Wednesday, 29 June 2016

Financial position of the United States

The financial position of the United States includes assets of at least $269.6 trillion (1576% of GDP) and debts of $145.8 trillion (852% of GDP) to produce a net worth of at least $123.8 trillion (723% of GDP) as of Q1 2014.

The U.S. increased the ratio of public and private debt from 152% GDP in 1980 to peak at 296% GDP in 2008, before falling to 279% GDP by Q2 2011. The 2009-2011 decline was due to foreclosures and increased rates of household saving. There were significant declines in debt to GDP in each sector except the government, which ran large deficits to offset deleveraging or debt reduction in other sectors.

As of 2009, there was $50.7 trillion of debt owed by US households, businesses, and governments, representing more than 3.5 times the annual gross domestic product of the United States. As of the first quarter of 2010, domestic financial assets totaled $131 trillion and domestic financial liabilities $106 trillion. Tangible assets in 2008 (such as real estate and equipment) for selected sectors totaled an additional $56.3 trillion.

Economist Martin Wolf explained in July 2012 that government fiscal balance is one of three major financial sectoral balances in the U.S. economy, the others being the foreign financial sector and the private financial sector. The sum of the surpluses or deficits across these three sectors must be zero by definition. In the U.S., a foreign financial surplus (or capital surplus) exists because capital is imported (net) to fund the trade deficit.
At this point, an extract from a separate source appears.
Relaxed crystal structures

La23CmCu24Bi32 (I-4), relaxed in r2SCAN+rVV10:
{"group": "I-4", "cell": {"a": 14.162, "c": 20.042}, "sites": [["Cm", "2a", 0, 0, 0], ["La", "2b", 0, 0, 0.5], ["La", "2c", 0, 0.5, 0.25], ["La", "2d", 0, 0.5, 0.75], ["La", "8g", 0.2496, 0.2496, 0.8752], ["La", "8g", 0.0624, 0.6877, 0.9375], ["La", "8g", 0.5625, 0.6874, 0.1876], ["La", "8g", 0.0625, 0.6874, 0.4374], ["La", "8g", 0.5624, 0.6874, 0.6875], ["Cu", "4e", 0, 0, 0.2499], ["Cu", "4f", 0, 0.5, 0.0002], ["Cu", "8g", 0.2498, 0.2498, 0.1249], ["Cu", "8g", 0.8154, 0.939, 0.9383], ["Cu", "8g", 0.3125, 0.9376, 0.1875], ["Cu", "8g", 0.8124, 0.9375, 0.4375], ["Cu", "8g", 0.3126, 0.9373, 0.6874], ["Bi", "8g", 0.9563, 0.8756, 0.8534], ["Bi", "8g", 0.4556, 0.875, 0.1027], ["Bi", "8g", 0.9554, 0.875, 0.3528], ["Bi", "8g", 0.4556, 0.8742, 0.6026], ["Bi", "8g", 0.2039, 0.8755, 0.978], ["Bi", "8g", 0.7056, 0.875, 0.2278], ["Bi", "8g", 0.2055, 0.8748, 0.4777], ["Bi", "8g", 0.7056, 0.875, 0.7278]]}

La23EuCu23ZnBi32 (P1), relaxed in r2SCAN+rVV10:
{"group": "P1", "cell": {"a": 14.195, "b": 14.186, "c": 14.193, "alpha": 59.97, "beta": 90.03, "gamma": 120.04}, "sites": [["Eu", "1a", -0.0018, -0.0022, -0.003], ["La", "1a", 0.5, -0.0002, 0.5002], ["La", "1a", 0.2496, 0.5004, 0.2506], ["La", "1a", 0.7501, 0.4997, 0.75], ["La", "1a", 0.1244, -0.0022, 0.3794], ["La", "1a", 0.3756, 0.4997, 0.6241], ["La", "1a", 0.6255, 0, 0.875], ["La", "1a", 0.8749, 0.5005, 0.1247], ["La", "1a", -0.001, 0.3732, 0.7504], ["La", "1a", 0.7507, 0.7506, 0.8753], ["La", "1a", 0.8748, 0.6247, 0.3744], ["La", "1a", 0.3793, 0.2516, -0.0022], ["La", "1a", 0.7497, 0.8751, 0.5007], ["La", "1a", 0.5004, 0.2501, 0.6248], ["La", "1a", 0.6249, 0.1249, 0.1249], ["La", "1a", 0.125, 0.75, 0.75], ["La", "1a", 0.5008, 0.3753, 0.2501], ["La", "1a", 0.2505, 0.7495, 0.3755], ["La", "1a", 0.3751, 0.6254, 0.8746], ["La", "1a", 0.875, 0.2497, 0.5006], ["La", "1a", 0.2499, 0.8756, -0.001], ["La", "1a", -0.0031, 0.2515, 0.1244], ["La", "1a", 0.1247, 0.1247, 0.6259], ["La", "1a", 0.6246, 0.75, 0.2488], ["Cu", "1a", 0.2502, 0.0002, 0.7498], ["Cu", "1a", 0.7493, 0, 0.2498], ["Cu", "1a", 0, 0.4999, 0.5], ["Cu", "1a", 0.5009, 0.5007, -0.0008], ["Cu", "1a", 0.3752, -0.0002, 0.1251], ["Cu", "1a", 0.1248, 0.5005, 0.8748], ["Cu", "1a", 0.8751, 0.0003, 0.6251], ["Cu", "1a", 0.6251, 0.5003, 0.3745], ["Cu", "1a", 0.7493, 0.8752, -0.0002], ["Cu", "1a", -0.0009, 0.7485, 0.1242], ["Zn", "1a", 0.1233, 0.1231, 0.124], ["Cu", "1a", 0.1262, 0.2504, 0.7492], ["Cu", "1a", 0.5006, 0.3754, 0.749], ["Cu", "1a", 0.7495, 0.2492, 0.8754], ["Cu", "1a", 0.8754, 0.6249, 0.8749], ["Cu", "1a", 0.8747, 0.7493, 0.5011], ["Cu", "1a", 0.25, 0.8746, 0.5003], ["Cu", "1a", 0.4998, 0.7498, 0.6249], ["Cu", "1a", 0.625, 0.1248, 0.6249], ["Cu", "1a", 0.6248, 0.2497, 0.2502], ["Cu", "1a", -0.0002, 0.3751, 0.2502], ["Cu", "1a", 0.2499, 0.2499, 0.3755], ["Cu", "1a", 0.3751, 0.6251, 0.3747], ["Cu", "1a", 0.3748, 0.7498, -0.0001], ["Bi", "1a", 0.8083, 0.0807, 0.0221], ["Bi", "1a", 0.0223, 0.83, 0.8967], ["Bi", "1a", 0.8936, 0.916, 0.2751], ["Bi", "1a", 0.2731, 0.1699, 0.808], ["Bi", "1a", 0.5586, 0.5809, 0.7717], ["Bi", "1a", 0.7722, 0.3305, 0.6472], ["Bi", "1a", 0.6476, 0.4196, 0.0223], ["Bi", "1a", 0.0222, 0.6689, 0.5584], ["Bi", "1a", 0.3086, 0.0808, 0.5224], ["Bi", "1a", 0.5224, 0.8303, 0.3972], ["Bi", "1a", 0.3973, 0.9194, 0.7722], ["Bi", "1a", 0.7717, 0.1693, 0.3086], ["Bi", "1a", 0.0585, 0.5807, 0.2723], ["Bi", "1a", 0.2738, 0.3324, 0.1475], ["Bi", "1a", 0.1472, 0.4194, 0.5223], ["Bi", "1a", 0.5214, 0.6689, 0.0582], ["Bi", "1a", 0.1837, 0.3326, 0.8942], ["Bi", "1a", 0.8973, 0.0803, 0.7726], ["Bi", "1a", 0.7726, 0.67, 0.147], ["Bi", "1a", 0.147, 0.9168, 0.1833], ["Bi", "1a", 0.9327, 0.8301, 0.6477], ["Bi", "1a", 0.6477, 0.5809, 0.5216], ["Bi", "1a", 0.5226, 0.1691, 0.897], ["Bi", "1a", 0.897, 0.4197, 0.9325], ["Bi", "1a", 0.6834, 0.3305, 0.3973], ["Bi", "1a", 0.3971, 0.0804, 0.2723], ["Bi", "1a", 0.2721, 0.6688, 0.6475], ["Bi", "1a", 0.6472, 0.9193, 0.6833], ["Bi", "1a", 0.4331, 0.8307, 0.1468], ["Bi", "1a", 0.1473, 0.5806, 0.0224], ["Bi", "1a", 0.0222, 0.1694, 0.3973], ["Bi", "1a", 0.3973, 0.4195, 0.4329]]}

Further, there is a private sector financial surplus due to household savings exceeding business investment. By definition, there must therefore exist a government budget deficit so all three net to zero. The government sector includes federal, state and local. For example, the government budget deficit in 2011 was approximately 10% GDP (8.6% GDP of which was federal), offsetting a capital surplus of 4% GDP and a private sector surplus of 6% GDP.

Wolf argued that the sudden shift in the private sector from deficit to surplus forced the government balance into deficit, writing: "The financial balance of the private sector shifted towards surplus by the almost unbelievable cumulative total of 11.2 per cent of gross domestic product between the third quarter of 2007 and the second quarter of 2009, which was when the financial deficit of US government (federal and state) reached its peak...No fiscal policy changes explain the collapse into massive fiscal deficit between 2007 and 2009, because there was none of any importance. The collapse is explained by the massive shift of the private sector from financial deficit into surplus or, in other words, from boom to bust."

Economist Paul Krugman also explained in December 2011 the causes of the sizable shift from private deficit to surplus: "This huge move into surplus reflects the end of the housing bubble, a sharp rise in household saving, and a slump in business investment due to lack of customers."